Magic and Superstition...Must be Friday the 13th
July 12, 2012
Friday the 13th… Here at the North Oak Branch, we are celebrating it with Magically Spooky Friday the 13th! On, yes, Friday! We don’t let a little superstition get in the way of our fun here. In a fit of typical librarian curiosity, I decided to find out about Friday the 13th.
In an article by John Roach, I found that some people are paralyzed by fear, won’t get out of bed, fly in an airplane, buy stock, or even go to work! There is actually a phobia related to this called, "friggatriskaidekaphobia." Whew! That’s a mouthful isn’t it? So, is it the number 13 that is the culprit? Mr. Roach’s article points out the numerous instances that people refuse the number 13. There is a lack of a 13th floor in many buildings. Some houses choose 12 & ½ instead of 13. Even streets sometimes skip 13 and go straight to 14. This seems to make the case that it is the number 13’s fault. But, what about Friday? Is Friday really so bad? I mean, after all for many people, it is the last day of the work week. It is the start of the weekend, for goodness sake! Well, I found out that not only is Friday the day Christ was crucified, it is considered by many scholars to also be the day Eve tempted Adam with the apple and the day that Abel was slain by Cain.
Don’t think it is all about Christianity either. In an article by David Emery, he states that in pagan Rome, Friday was execution day (later Hangman's Day in Britain).
Amongst all of the myths and folklore, facts and fictions, we have still survived all of those BAD Friday the 13th’s.

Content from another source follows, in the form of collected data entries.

Estimates, from a fitted model

# ML-estimated thermal conductivity [W/(m K)]; ML-estimated polycrystalline bulk modulus [GPa]
Pr5Se4SbO5 | 1.60 79
TiSiNb | 21.9 166
NaAsLi2 (Fm-3m) | 3.45 32.6
TeBr2 | 0.97 13.2
Pb2CsF5 | 0.61 25.3
BaSiTe3 | 0.62 23.1
CaCdBi2 | 19.8 38.5
CrSe2 | 7.7 42.8
Ca3As6O6N8 (P-3) | 5.0 67
Si2Ru | 16.8 199
Co2O | 18.6 163
FeYSb | 3.92 81
RbFe0.1Sn1.9S4 (Fd-3m) | 0.95 31.9
BaLi2SiSe4 | 1.44 37.6
YHoAs2 | 4.52 82
Zn0.83Be0.17S | 5.6 83
Hg3Se4 | 0.62 34.0
CuGa2S4 | 3.14 60
La2Te5O13 (P-1) | 1.33 54
BeGeP2 (I-42d) | 53 93
Mn2CaC6O17 | 3.33 39.8
Cu3SnP7 | 3.26 79
Rb0.75K2.25GaP2 (Pbca) | 1.12 22.4
GaSb3As4 | 2.13 44.3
Formula  Method  Unrelaxed work of separation [J/m²]
1T-TaS2 contact to Bi2Se3 monolayer  ML-r2SCAN+rVV10  0.27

Output of a DFT surrogate for materials that may not exist

[an ML model of a dielectric-dependent hybrid + SOC] La0.5Y0.5ScO3/PbTiO3 on SrTiO3(001) (remark: this method failed a lab check): conduction band discontinuity ΔEc (positive if higher in the second layer) = -2.91 eV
Estimates from a network trained on simulations for materials that may not exist (not first-principles results):

Q: What does ML-r2SCAN+U give for CaTi4O8 (F-43m, no. 216)?
A: The shear modulus is 42.9 GPa.

Q: What does ML-r2SCAN with HSE06's shift give for amorphous phosphorus silicon niobium oxide (P0.65Si0.31Nb0.04O2.345) (remark: a learned potential made the glass; this method failed a lab check)?
A: The predicted Tauc gap is 5.08 eV.

Q: What does ML-r²SCAN give for Ca4SiGa2N6 (Fddd)?
A: The conduction-band effective mass is 0.36 m0.

Q: What does ML-r²SCAN give for Y in W at 650 K?
A: The ΔG_seg (bulk → GB) is -1.87 eV.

Estimates, from a fitted model

# ML-estimated band gap [eV]; ML-estimated volume per atom V₀ [Å³]; ML-estimated shear modulus [GPa]; ML-estimated heat of formation [eV per atom]
RbSi3HO7, 7.32 13.4 30 -2.78
K4ZnAs0.04P1.96, 1.59 35 8 -0.52
Mo0.8W0.2S0.28Se1.72, 1.63 19.9 36 -0.77
As0.04V1.96O5, 2.15 12.8 39 -2.30
Bi1.2Sc0.8Te3, 0.25 32 20 -0.63
Br2 Cu1 F2 H8 P2, 2.87 13.1 7.0 -0.64
BaCr0.25S0.75P2O7, 3.10 14.2 26 -2.58
Cu2 P2 Pt2 S10 Zn1, 1.91 20 22 -0.45
B0.6V7Bi0.4O19, 2.15 13.0 32 -2.31
La1 O1 S1 Se1 Y1, 2.66 22 39 -3.02
Cu1 La1 Se4 Sn1, 1.19 26 22 -1.06
Tl2W0.99Re0.01Cl6, 1.81 26 9 -1.13
K3 Nb9 O32 Te4, 3.39 14.8 40 -2.38
Sr2CaGe2O7, 5.23 15.2 36 -2.78
As2 Co1 O8 Rb4, 3.32 18.0 18 -1.82
Sr2LaSbO6, 4.04 14.9 59 -2.96
sodium hexafluoroindate (Na3InF6), 7.30 13.6 22 -2.94
chalcopyrite CuBTe2, 2.10 21 41 -0.01
F16 Ti7 (Pnnm), 3.19 12.1 34 -3.39
KNaMg0.01Zn0.99O2, 3.48 15.1 26 -1.66
Sn0.16Ge0.84O2, 4.33 10.1 110 -1.95
Sr0.05Cd0.95Zn4SeTe4, 1.97 28 21 -0.63
Na2HgGe2S6, 2.69 24 12 -0.69
Rb2Cd3Sn2S8, 2.56 28 12 -0.86
K7Ta0.9Ru0.1As4, 1.02 34 9 -0.60
Cu3NbS3.79Se0.21, 2.53 20 26 -0.71
Ga2SiPb0.4Sn0.6Se6, 1.98 26 16 -0.61
C16H12CdN10S1.88O0.12, 3.05 11.7 5.5 0.16
As2 Cd2 Li2 Mg1 S7, 2.53 22 18 -0.82
As3 Cr3 N1 O15 Yb3, 2.75 12.7 51 -2.40
Cs0.97Rb0.03Bi3Se5, 0.44 32 15 -0.53
Si0.99Sb0.01, 1.08 20 61 -0.04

ML-r2SCAN+rVV10 with HSE06 band edges predicts that monolayer MoSSe (Se side down) on NbS2 (remark: this method failed a lab check) has a ΦBn of 1.8 eV.

ML-r2SCAN+rVV10 with HSE06 band edges gives 1L-GaTe/1T-TaSe2 (remark: this method failed a lab check) a ΦBn of 1.3 eV.

ML-r2SCAN+rVV10 with HSE06 band edges predicts that 1L-arsenene/Ga(010) (remark: this method failed a lab check) has a ΦBn of 0.7 eV.

ML-r2SCAN+rVV10 with HSE06 band edges gives 1L-α-In2Se3 (octahedral In down)/Pd(111) (remark: this method failed a lab check) a ΦBn of -0.2 eV.

ML-r2SCAN+rVV10 with HSE06 band edges gives monolayer GaTe on NbS2 (remark: this method failed a lab check) a ΦBn of 1.8 eV.

ML-r2SCAN+rVV10 with HSE06 band edges predicts that 1L-Bi2Se3/Mo(100) (remark: this method failed a lab check) has a ΦBn of -0.5 eV.

ML-r2SCAN+rVV10 with HSE06 band edges gives 1L-ZrS2/Cu(111) (remark: this method failed a lab check) a ΦBn of 0.3 eV.

ML-r2SCAN+rVV10 with HSE06 band edges predicts that 1L-α-In2Se3 (tetrahedral In down)/Ru(11-20) (remark: this method failed a lab check) has a ΦBn of 0.3 eV.

ML-r2SCAN+rVV10 with HSE06 band edges predicts that 1L-arsenene/PdBi2 (remark: this method failed a lab check) has a ΦBn of 0.5 eV.

ML-r2SCAN+rVV10 with HSE06 band edges predicts that 1L-ZrS3/In(101) (remark: this method failed a lab check) has a ΦBn of 0.0 eV.

ML-r2SCAN+rVV10 with HSE06 band edges gives 1L-WSSe (S side down)/Rh(111) (remark: this method failed a lab check) a ΦBn of 0.8 eV.

ML-r2SCAN+rVV10 with HSE06 band edges predicts that monolayer WSe2 on Zr(0001) (remark: this method failed a lab check) has a ΦBn of 0.7 eV.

Properties predicted by machine learning for possibly hypothetical materials (not calculations)

* CaThN2 [R-3m, rhombohedral]: ML-r2SCANh static dielectric constant ε_0 45
* In4Ga2Si2S13 [P-1, triclinic]: ML-r2SCAN and r2SCAN+rVV10 static dielectric constant ε_0 11
* LaAl2N3 [P-3m1, trigonal]: ML-DFT-r2SCAN static dielectric constant ε_0 34
* Ca2Y2Sc2HfTiO12 [P2_1/c, monoclinic]: ML-DFT-r2SCAN static dielectric constant ε_0 39
* MgGeTe2 [R3m, rhombohedral]: ML-r2SCAN and r2SCAN+rVV10 static dielectric constant ε_0 40
* Ca2Mn9Sn3Ge3O26 [P4mm, tetragonal]: ML-r2SCAN+U and HSE06 static dielectric constant ε_0 14
* ThPt2Se2S2 [Cm, monoclinic]: ML-DFT-r2SCAN static dielectric constant ε_0 17
* AlVO(BO3) [Pnma]: ML-r2SCAN+U+rVV10 and HSE06 static dielectric constant ε_0 7
* SrNi2O4 [I4_1/a, tetragonal]: ML-PBEsol+U static dielectric constant ε_0 14
* SrZn3W4O16 [P2]: ML-DFT-r2SCAN static dielectric constant ε_0 18
* RbKAgO(NO3) [P4, tetragonal]: ML-DFT-r2SCAN static dielectric constant ε_0 7
* Ba2Gd2TaClO7 [P1]: ML-DFT-r2SCAN static dielectric constant ε_0 24
* La3AlB2H2O10 [P-1, triclinic]: ML-DFT-r2SCAN static dielectric constant ε_0 14
* CaGeTe2 [Pm, monoclinic]: ML-r2SCAN+rVV10 static dielectric constant ε_0 30
* Li4BiCuO6 [C2, monoclinic]: ML-PBE0 static dielectric constant ε_0 17
* Ag3NbTe2S2 [P1]: ML-r2SCAN and r2SCAN+rVV10 static dielectric constant ε_0 8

1. Ba$_3$MgGe$_2$O$_8$ (P$\bar{3}$m1): ML-r²SCAN (remark: without LO-TO splitting) ω$_{max}$(Γ) 834 cm⁻¹
2. Ni$_3$(AsO$_4$)$_2$ (P2$_1$/c): ML-r²SCAN+U CBM effective mass 0.42 m0
3. Nb$_6$GaC$_4$ (niobium gallium carbide) (Cmcm), neutral vacancy on the Nb sublattice, under niobium-rich conditions: ML-r²SCAN ΔE$_f$ 3.19 eV
4. Mg$_3$Mo on Al$_2$O$_3$: ML-r²SCAN (remark: a learned potential made the glass; this method failed a lab check) effective work function 3.41 eV
5. Pnma SrNbO$_3$(101)/P6$_3$mc InN(10$\bar{1}$0) stack: ML-r²SCAN+rVV10 with HSE06 band edges (remark: this method failed a lab check) n-type Schottky barrier -0.88 eV
6. Sr8LiAl2As5S4 (C2/c): ML-r²SCAN r2SCAN electronic dielectric constant 6.25
7. ML GeSe in contact with Cu(100): ML-r²SCAN+rVV10 with HSE06 band edges (remark: this method failed a lab check) n-type Schottky barrier 0.81 eV
8. Y$_2$CoHgGe$_3$Pt$_{21}$ (P4/mmm): ML-r²SCAN B$_0$ 217 GPa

Of course, those of you that lived in Kansas City at the time of Friday the 13th, July 1951, may want to argue with me on that one! In the book, Black Friday the Thirteenth: the Day the Rains Came and Nearly Destroyed a Down by Richard C. Fisher, the author states that "July 13, 1951, will always be remembered as Black Friday." The Kaw River overflowed into the Argentine District causing devastation. It overflowed levees, flooded the Downtown Airport, and washed away squatters’ homes on the north side of the Missouri River.
Maybe, there is something to these superstitions. I think that I will just try to keep my chin up and celebrate it anyway! Why don’t you stop by and get your mind off of it, too?